Behold a pseudo-event. Last week a tiny hedge fund, with 0.02% of Exxon’s stock, originally sought to name 40% of the company’s directors; a great victory in the climate wars was declared when a shareholder vote appointed two of its nominees to an expanded board of 12.
Except the hedge fund may not be what you think, operating on behalf of anonymous, profit-seeking investors.
Its capital is supplied entirely by its founders of five months ago, led by the 30-year hedge-fund veteran Chris James of San Francisco.
And strangely unfiduciary was its pledge to spend $30 million in a proxy fight over an Exxon stake worth $50 million, which would tend to put its investors already severely underwater.
Ditto the fund’s desire, as interpreted in many press accounts, for Exxon to exit the oil industry in favor of wind and solar, in which it has no expertise or advantage.
Content-wise, Mr. James’s campaign makes a lot more sense as a variation on a familiar theme: activists substituting crowd-pleasing potshots at “big oil” for the climate policy victories they haven’t won.
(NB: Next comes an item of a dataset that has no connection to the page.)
["O", 0.664, 0.345, 0.2701], ["B", 0.5922, 0.2181, 0.2931], ["O", 0.5795, 0.7604, 0.6626], ["Ti", 0.2045, 0.0463, 0.5714], ["Ti", 0.6735, 0.3299, 0.5812], ["O", 0.5505, 0.0708, 0.4134], ["Ti", 0.0679, 0.2824, 0.3643], ["O", 0.0955, 0.4907, 0.631], ["O", 0.7544, 0.5846, 0.2901], ["O", 0.3218, 0.8876, 0.339], ["O", 0.2458, 0.3335, 0.4832], ["O", 0.4282, 0.66, 0.3959], ["Ti", 0.3354, 0.5106, 0.4365], ["Ti", 0.7392, 0.099, 0.6427], ["O", 0.5827, 0.0533, 0.7933], ["Ti", 0.66, 0.9369, 0.5187], ["N", 0.3508, 0.3015, 0.8867], ["Ti", 0.1413, 0.6554, 0.6032], ["O", 0.7339, 0.1347, 0.4853], ["O", 0.369, 0.3686, 0.3967], ["B", 0.0024, 0.4667, 0.3067], ["O", 0.0329, 0.8164, 0.2647], ["Ti", 0.5752, 0.6171, 0.7555], ["B", 0.1713, 0.9073, 0.2517], ["Ti", 0.9078, 0.2357, 0.5329], ["O", 0.8658, 0.0487, 0.537], ["Ti", 0.4326, 0.9745, 0.5723], ["O", 0.3378, 0.2769, 0.7783], ["H", 0.2077, 0.7587, 0.233], ["H", 0.2091, 0.3165, 0.2842], ["H", 0.6602, 0.6815, 0.3001], ["H", 0.1593, 0.0739, 0.269], ["H", 0.3773, 0.225, 0.886], ["H", 0.0179, 0.4652, 0.9207], ["H", 0.377, 0.3491, 0.9206], ["H", 0.1536, 0.2151, 0.8912]]}, "definitions": "The barrier for holes is the channel's valence edge less the insulator's, and that for electrons is the insulator's conduction edge less the channel's. By our own rule, the glass's valence edge passes over one filled level for every 20 anions, which in oxides usually puts it 0.2 to 0.7 eV under the highest, and with nitrogen can put it further. Its conduction edge passes over up to as many empty levels that are spread over fewer than ten atoms.", "run_times": ["r²SCAN and HSE06 on the channel in our DFT code, 2 runs (3 to 12 atoms): 22 to 28 s each on 16 vCPUs (AMD EPYC, Intel Xeon).", "melt, quench and vibrations of the glass with PET-MAD, 6 runs (112 atoms): 1,031 to 2,638 s each on 4 vCPUs (AMD EPYC, Intel Xeon).", "r²SCAN relaxation of the glass in our DFT code, 6 runs (112 atoms): 287 to 1,018 s each on 16 vCPUs (AMD EPYC, Intel Xeon).", "levels of the glass in our DFT code, once with HSE06 and twice with dielectric-dependent PBE0, 6 runs (112 atoms): 287 to 1,979 s each on 16 vCPUs (AMD EPYC, Intel Xeon).", "melt and quench of the film with PET-MAD, 16 runs (138 atoms): 1,077 to 2,976 s each on 4 vCPUs (AMD EPYC, Intel Xeon).", "relaxation of the sheet on the film with PET-MAD and D3, 16 runs (174 atoms): 330 to 951 s each on 4 vCPUs (AMD EPYC, Intel Xeon).", "r²SCAN+rVV10 relaxation of the stack in our DFT code, 16 runs (174 atoms): 72 to 234 s each on 16 vCPUs (AMD EPYC, Intel Xeon)."]}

When you’ve failed to convince consumers to stop consuming oil, when you’ve failed to sway politicians to ban or even disincentivize its production, that’s when you go to oil company boards and insist that they voluntarily refrain from producing a legal product for which there is huge and inelastic demand.
Of course, the idea is absurd and Mr. James is not absurd. In the real world, the Biden administration has been conspicuously defending in court many of the Trump administration’s pro-drilling actions, to the annoyance of environmentalists.
It responded with five-alarm panic to the Colonial Pipeline shutdown when voters on the East Coast couldn’t get gasoline.
In the real world, oil shares are up sharply in 2021, after a rout in 2020 that had nothing to with Americans wanting to give up fossil fuels.
Mr. James’s new activist fund, Engine No. 1, named after a San Francisco firehouse, is a repository of a mere $250 million, which I’m guessing is a fraction of his net worth—notably, the assets under management of his previous firm, Partner Fund Management, fell by a reported $4 billion last year around the time Mr. James’s stepped away.